Consider what underlies Paul’s secret. He was not pursuing anything like the American Dream, but God’s Heavenly Dream. He says in verse 11, “Not that I speak from want,” which might refer to a different way of living—not looking to advance in earthly wealth or position or to keep up with the Joneses. Paul’s wants were not often earthly-driven, but wants attached to the things above—heavenly. He was able to transcend his much of his own self—desires, personal dreams, and society’s imparted values of how to do life. When we can healthily move beyond ourselves and the things of the earth and into the world of caring for others and the things of God, it becomes easier to accept the good and the bad, the easy with the hard, or, to say it differently, contented, but not perfectly. Sometimes life just gets to you.
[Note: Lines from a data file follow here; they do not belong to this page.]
compound; space group; system; theory; remark; result
Os in Ta at 550 K; -; -; ML-r2SCAN; -; intergranular segregation free energy -0.38 eV
Ca2Ga(CN2)2N; P21; Ga vacancy; ML-r2SCAN+rVV10 with HSE06 band edges; further charges may be stable; ε(0/1+) − Ev 1.28 eV
NaNi2AtO6; No. 146; -; ML-r2SCAN+U and HSE06; -; static dielectric constant ε0 10.7
W3MoO2S6; No. 216; -; ML-r2SCAN and r2SCAN+rVV10; -; static dielectric constant ε0 10.8
Sn (tin); No. 227; Cu as a dilute alloying solute; ML-r2SCAN; -; impurity solution energy relative to its pure element 1.29 eV
La2Ag2O2TeSe; No. 99; -; ML-r2SCAN; -; ε∞ 7.18
Tl2Ni3S4; No. 69; V(Tl) center, in the growth limit that most favours this defect; ML-r2SCAN+rVV10 with HSE06 band edges; further charges may be stable; formation energy with the Fermi level at midgap 0.26 eV
Y7Cu16MoO32; No. 5; -; ML-r2SCAN+U+rVV10; -; B0 179 GPa
β-Al0.5In0.25Ga1.25O3/β-AlIn0.5Ga0.5O3 on β-Al0.5Ga1.5O3(001); -; -; an ML model of a dielectric-dependent hybrid + SOC; this method failed a lab check; valence band offset ΔEv (positive if lower in the second layer) 0.00 eV
ZrTiIr4Zn2; No. 123; -; ML-r2SCAN; -; G 100 GPa
monolayer SnS2 on Y(0001); -; -; ML-r2SCAN+rVV10 with HSE06 band edges; this method failed a lab check; ΦBn 0.74 eV
ScNbO4 (scandium niobate); No. 88; temp. 300 K; ML-r2SCAN; -; lattice contribution to thermal conductivity in the isotopically pure limit 3.7 W/(m·K)
ZnPdF4; No. 65; -; ML-r2SCAN; -; hole mass 2.82 m0
glassy Zn0.73Al0.14W0.13O1.33; -; -; ML-r2SCAN+rVV10; a learned potential made the glass; Young modulus 85 GPa
Pm-3m Ti3InN(110) on P-4m2 AlInAs2(100) [zincblende (110)]; -; -; ML-r2SCAN+rVV10; this method failed a lab check; ideal work of separation 2.85 J m-2
interface between VNi3 and AlGaN2(000-1); -; -; ML-r2SCAN with HSE06 band edges; this method failed a lab check; ΦBn 2.01 eV
CuBe3CoO5(0001) surface; No. 160; from the bulk band edges; ML-r2SCAN; -; VBM depth below vacuum 4.31 eV
Sr2ZnMgN; No. 11; -; ML-r2SCAN+rVV10; -; Drude plasma frequency 2.93 eV
NaCa4BiPb2O10; No. 69; -; ML-r2SCAN+U and HSE06; -; ε∞ 4.34
amorphous Sb41Ge10H30Te19; -; -; ML-r2SCAN with HSE06's shift; "a learned potential made the glass; this method failed a lab check"; predicted band gap energy by the Tauc method 0.70 eV
V3Mo(001) surface; No. 123; -; ML-r2SCAN; -; vacuum work function 3.75 eV
GaSiS3; No. 162; -; ML-r2SCAN+rVV10; -; electron effective mass 0.31 m0
interface between Fe and SiGe(110); -; -; ML-r2SCAN with HSE06 band edges; this method failed a lab check; ΦBn 0.64 eV
RbNbS3; No. 36; -; ML-r2SCAN+rVV10; -; E_f -1.31 eV/atom
Bi(0001) on CaWO4(001) (scheelite structure); -; -; ML-r2SCAN+rVV10 with HSE06 band edges; -; ΦBn 1.22 eV
YSF(10-10)/MoSe2(0001) interface; -; -; ML-r2SCAN+rVV10; this method failed a lab check; ideal work of separation 0.22 J m-2
KZr4BiTe4; No. 215; -; ML-PBEsol; -; B0 60 GPa
Mg5Be7As8; No. 11; -; ML-r2SCAN+rVV10, quasi-harmonic to first order; -; mean linear thermal expansion coefficient at 300 K from r2SCAN 13.1 ppm/K
Ti2Nb3Zn; No. 164; -; ML-r2SCAN; -; predicted E_gap 0.00 eV
Ni in the Ir matrix (T = 500 K); -; -; ML-r2SCAN; -; intergranular segregation free energy -0.23 eV
NaAgTe; Pnma; at 300 K; ML-r2SCAN+rVV10; -; lattice contribution to thermal conductivity in the isotopically pure limit 0.48 W/(m·K)
Pm-3m MgAg(100) on Fm-3m Rb2PtBr6(110); -; -; ML-r2SCAN+rVV10; this method failed a lab check; ideal work of separation 1.21 J m-2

Two caveats. First, contentment is not an attitude you can quickly adopt or a behavior to be put on like a piece of clothing. It is a process learned over time and experience. It comes with maturity. Second, this message is limited to only those who are too self-focused and struggle to let self go. This message is not intended for those who are: people-pleasers, can’t say “No!” to people, often guilt-ridden if they seek any pleasure, always other-focused when around others, and, the key point, who have never developed a sense of self to begin with. These people often engage in self-sacrifice to the detriment of their health. They need to focus on developing a sense of self for the first time, a necessary self that can interact in an effective way with the world (challenge and confront) and with God (wrestle). A part of self is required for healthy living. Much of what remains is to be transcended. In order to give up, surrender, submit, transcend, deny, and even die to self, one must first have a self. It may seem absurd to develop a self and then to give a good amount of it up, but it doesn’t work any other way.